Product developers are endlessly comparing these various objectives and considering trade-offs, so putting everything into an economic framework makes those comparisons easier.
One of the most critical things to quantify economically is the cost of delay. Don makes extensive use of the cost of delay throughout the book, which makes a lot of sense.
If you have no idea how much it will cost you to launch late, you will have little grounds for justifying expenses which expedite or facilitate the product development process.
So how do you calculate the cost of delay? You guessed it – there’s no single method that works for everyone.
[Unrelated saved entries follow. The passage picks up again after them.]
Estimates, from a fitted model

# ML-estimated transverse sound velocity [km s⁻¹]; ML-estimated bulk modulus [GPa]; ML-estimated enthalpy of formation [eV per atom]
K2H10P3F17, 1.6 12.2 -2.03
Ba2Ga2MoO16Te4, 2.3 50.1 -1.90
LuPt0.85Ir0.15Sb (F-43m, #216), 2.2 130 -1.18
In9Co2, 1.9 65 -0.06
HfMnMo, 2.5 180 -0.17
Ni0.95Si0.05, 3.1 197 -0.08
Li0.1Na0.9Cl (Fm-3m, #225), 2.6 25.6 -2.13
CdLiSb, 2.1 41.4 -0.44
Li2Pd3O4, 2.5 123 -1.14
Ge2MgSc2, 3.6 83 -0.79
Ca0.34Sr0.66Co1.92As2, 2.5 63 -0.63
Ti4.896Si2.984Ba0.09Al0.03 (P63/mcm), 4.5 134 -0.76
B2Ca3Sb4, 2.4 42.0 -0.52
AuInS2, 1.6 58 -0.44
Ho0.95Ca0.05 (P63/mmc, #194), 1.8 39.7 -0.05
BrErO, 2.0 44.9 -3.28
MgPd2Tl2, 1.6 84 -0.39
BaCa2Cu2Na2Sb4, 2.3 38.4 -0.74
NW2, 2.9 382 -0.18
Al2Mg3Ge3O12, 4.3 161 -2.75
Ca2ZnP2, 3.5 59 -1.08
CrSn0.64Ge0.36Te3, 1.7 35.3 -0.31
La1.12Co0.2842Ni0.6958Sb0.9, 2.1 75 -0.85
B6NbP2Si, 5.9 179 -0.41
# Estimates from a network trained on simulations (not first-principles results)

Rb₃Er₂SbS₆ in C2/m, (100) facet
functional: ML-RPBE
ΔE_ads(CO) at the RPBE level: -0.26 eV

GaRh₂Te₃ in P2₁/m, (101) facet
functional: ML-r2SCAN
r²SCAN adsorption energy of H: -0.19 eV

SrCaAu2 in Amm2, (001) surface
functional: ML-RPBE
ΔE_H (RPBE): -0.14 eV

Rh₃In₂ in R3m, (11-20) facet
functional: an ML model of the study of adsorption in HSE06 (starting from r2SCAN's structures)
ΔE_ads(CO) at the HSE06 level: -2.31 eV

Zr₂Pd₃Cd in P4mm, (101) facet
functional: ML-RPBE
ΔE_ads(COOH) at the RPBE level: -1.51 eV

Cs₂ZnSnO₄ in I-4, (210) facet
functional: ML-r2SCAN
*H₂O adsorption energy ΔE from r2SCAN: -1.01 eV

NaGa3 in Cmmm, (010) surface
functional: an ML model of the study of adsorption in HSE06 (starting from r2SCAN's structures)
ΔE_ads(HCOO) at the HSE06 level: -1.95 eV

Sr₂GdSbO₆ in P2₁, (10-3) facet
functional: an ML model of the study of adsorption in HSE06+D4 (starting from r2SCAN's structures)
energy of adsorption of CO from the D4-corrected HSE06 hybrid functional: -1.09 eV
Learned estimates of DFT results (not first-principles results).

Calculations on YScTe3Se in P-1, no. 2 with ML-r2SCAN+D4 yield an isotopically pure average lattice thermal conductivity at room temperature (r2SCAN, BTE) of 1.0 W m-1 K-1.
Calculations on Cs4Hg3Sr3Si2Se12 in C2/c (temperature: 300) with ML-r²SCAN yield an isotopically pure average lattice thermal conductivity at room temperature (r2SCAN, BTE) of 0.31 W m-1 K-1.
Calculations on Sr4GeSb4 in P1, no. 1 (temp. 300 K) with ML-r2SCAN+rVV10 yield a lattice thermal conductivity without isotope scattering of 1.2 W m-1 K-1.
Calculations on sodium niobium molybdenum sulfide (NaNbMo2S6) in P-3, no. 147 with ML-r2SCAN+rVV10 yield an isotopically pure average lattice thermal conductivity at room temperature (r2SCAN, BTE) of 7 W m-1 K-1.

ML-r²SCAN gives Ga2PtY (Cmcm) a second-order elastic constant C33 of 175 GPa.
ML-r2SCAN+rVV10 predicts that K5Pb2S5 (C2/m) has an intensity reflection coefficient at 650 nm of 16.4 %.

Perhaps most important? Get Buy-in.
I would recommend getting the marketing and sales team together and spending an hour or so to establish a general methodology. The critical thing is to have people trust the process and the end result. The cost you come up with is not going to be exactly correct – and Don spends a number of pages acknowledging this – but that’s not the point. The point is to have a trusted, good-enough estimate for the cost of delaying the product X number of days, weeks, and months.
Armed with that estimate, you as a product developer have a much better chance of making good decisions (i.e. decisions driven by economic logic as opposed to gut feeling) regarding your development process.